This post was originally posted on The Huffington Post.
It has been just over a year since I made the jump with Shaila (my cofounder) and started Enstitute. We’ve had a hell of a year. We’ve done a lot of things right. We’ve done even more things wrong. We’ve laughed, fought, hugged it out, and shopped at Costco more than I can begin to describe. Most importantly, I’ve learned a lot this year. Here are my biggest take aways:
1. You need a stomach of steel.
When Marc Andreessen referred to startups as “roller coasters,” he was being nice. Startups are the most gut wrenching, bipolar, emotional mind tricks you will ever experience. Today is a good day. Yesterday sucked. A couple months ago, Enstitute almost never happened. Now we’re looking at national expansion. It’s impossible to prepare yourself for what is going to happen. The best you can do is promise yourself never to quit and surround yourself with people who will listen to you complain and celebrate your successes (wins?).
2. You know if something works really quickly.
It becomes apparent very quickly when what you are doing isn’t working and needs to be tweaked, overhauled, or dumped. It is also really easy to get tunnel vision and keep hacking away on something even though it’s not the best use of resources. It is important to set timelines and measurable goals of that timeline to make sure you are constantly utilizing your resources properly. If something doesn’t work, move on. The next thing might.
3. It is okay to be wrong.
I am wrong all the time and that is okay. When you are wrong, you learn. What is most important is that you are someone who can accept being wrong, learn from it, and move on. It is important to work with people who can and will tell you when you are making a wrong decision.
4. You always have time for friends and family.
No matter how busy you are, make times for those that you love. It doesn’t have to be a lot of time, but don’t let your personal relationships suffer. It’s not worth it and you will work better when you are fulfilled across all areas of your life. If you have a significant other, commit time every week to spend with them. There are times when you need to be “heads down”, but you always have to come up for air.
5. Ask for help; people want to give it.
People are awesome. They want to help you. They want to spread the word, test your product, intro you to people, etc. They also want you to respect their time, brain, and relationships. Do not be afraid to ask for help, but also be generous with your time. Help others and they will help you. Rising tides carry all boats.
6. Teams are EVERYTHING.
Amen. People say this all the time, and I am going to repeat it once more, having a TEAM IS EVERYTHING. Shaila is my exact opposite—in skills, temperament, decision-making processes, outlook, etc. She is also the best person I have ever partnered with and one of my best friends. Enstitute would have never happened without her. When we brought on our first hire, Katie, we found someone who has the traditional education experience we are lacking but was a perfect culture and personality fit. We thought to hire her right away, but still brought her on as an intern to make sure it was right. By testing before buying, we were able to see that she was passionate and willing to take the risk while testing to make sure she could do the job.
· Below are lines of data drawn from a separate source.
PET-MAD-S 1.6 (machine-learned potential) gives MgZnF4 (I41/amd) a ΔHf of -3.09 eV/atom.
vdW-DF-C09 predicts that NbPCl (P-6m2, no. 187) (external pressure of 6 GPa) has an electronic density of states near the Fermi level (within about 0.4 eV) of 0.598 states/eV per atom.
DFT-PBEsol predicts that AgCuBr2 (P3m1, no. 156) has an average volume per atom of 25.1 Å3/atom.
LAK predicts that Mo3ReS5Se3 (P3m1) has an electronic density of states near the Fermi level (within about 0.4 eV) of 0.144 states/eV per atom, a spin polarization near the Fermi level of 75.52 % and a max. atomic spin moment ms of 1.075 Bohr magnetons.
DFT-PBEsol predicts that ZrCoBi (F-43m) (+0.75% uniaxial strain along [110]) has an average volume per atom of 19.3 Å3/atom.
DFT (r2SCAN) predicts that GaAl5P3As3 (P3m1) has a theoretical direct band gap of 1.994 eV.
DFT-PBE gives LuTiFe11C (Imm2, no. 44) a max. atomic spin moment ms of 2.540 Bohr magnetons.
DFT-PBE gives In2GaAlO6 (R3, no. 146) a ΔHf of -1.91 eV/atom.
DFT-PBE gives Ca2PbF6 (P-3m1, no. 164) ((11-20) biaxial strain, ε = +1%) a strain perpendicular to the (11-20) plane of -1.034 %.
DFT (r2SCAN) predicts that wurtzite zinc sulfide (P63mc, no. 186) (remark: without LO-TO splitting) has a top zone-centre optical mode of 342 cm^-1. As measured, ZnS (F-43m) has a highest zone-centre phonon of 276.9 cm⁻¹ (inelastic neutron scattering at room temperature).
DFT (r2SCAN) gives vacancy-ordered double perovskite cesium hexachlorostannate (Fm-3m, no. 225) a density of 3.469 g/cc, an average nearest-neighbor distance of 2.731 Å, a lattice parameter a of 10.46 Å and a ⟨d⟩ from the Cs site to its 12 NNs of 3.701 Å. Experimentally, Cs2SnCl6 (Fm-3m) has a = 10.355 Å (powder, diffraction).
r2SCAN+rVV10 predicts that ZnGeN2 (P-6m2) has an electronic density of states near the Fermi level (within about 0.2 eV) of 0.347 states/eV per atom and a mean carrier speed at the Fermi energy of 3.361 10⁵ m/s.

7. Celebrate small successes.
No matter how small, make sure to recognize the wins and successes you and your team have. This can be done over a drink, via email, or with small rewards to your team. Celebrating small successes keeps everyone motivated and makes sure people feel appreciated.
8. Take time to think .
Sometimes, you just need to think. Set aside time to strategize, plan, and think big. I have a running email draft that I update weekly with goals, running projects, long-term plans, and dreams. It is good to stay focused on short term goals but it helps me to spend an hour a week putting my big and long term ideas down. I often do this on subway rides or while traveling.
9. Everything takes longer than you think.
Timelines are important. Realistic ones are more important. Everything big we have done has taken longer than I thought. Managing big deadlines has taught me to set realistic expectations for my team and myself to deliver a polished, well-executed product.
2012 taught me a lot. I expect 2013 to teach me even more as Enstitute grows and expands. For now, time to take my lessons learned and put them to work.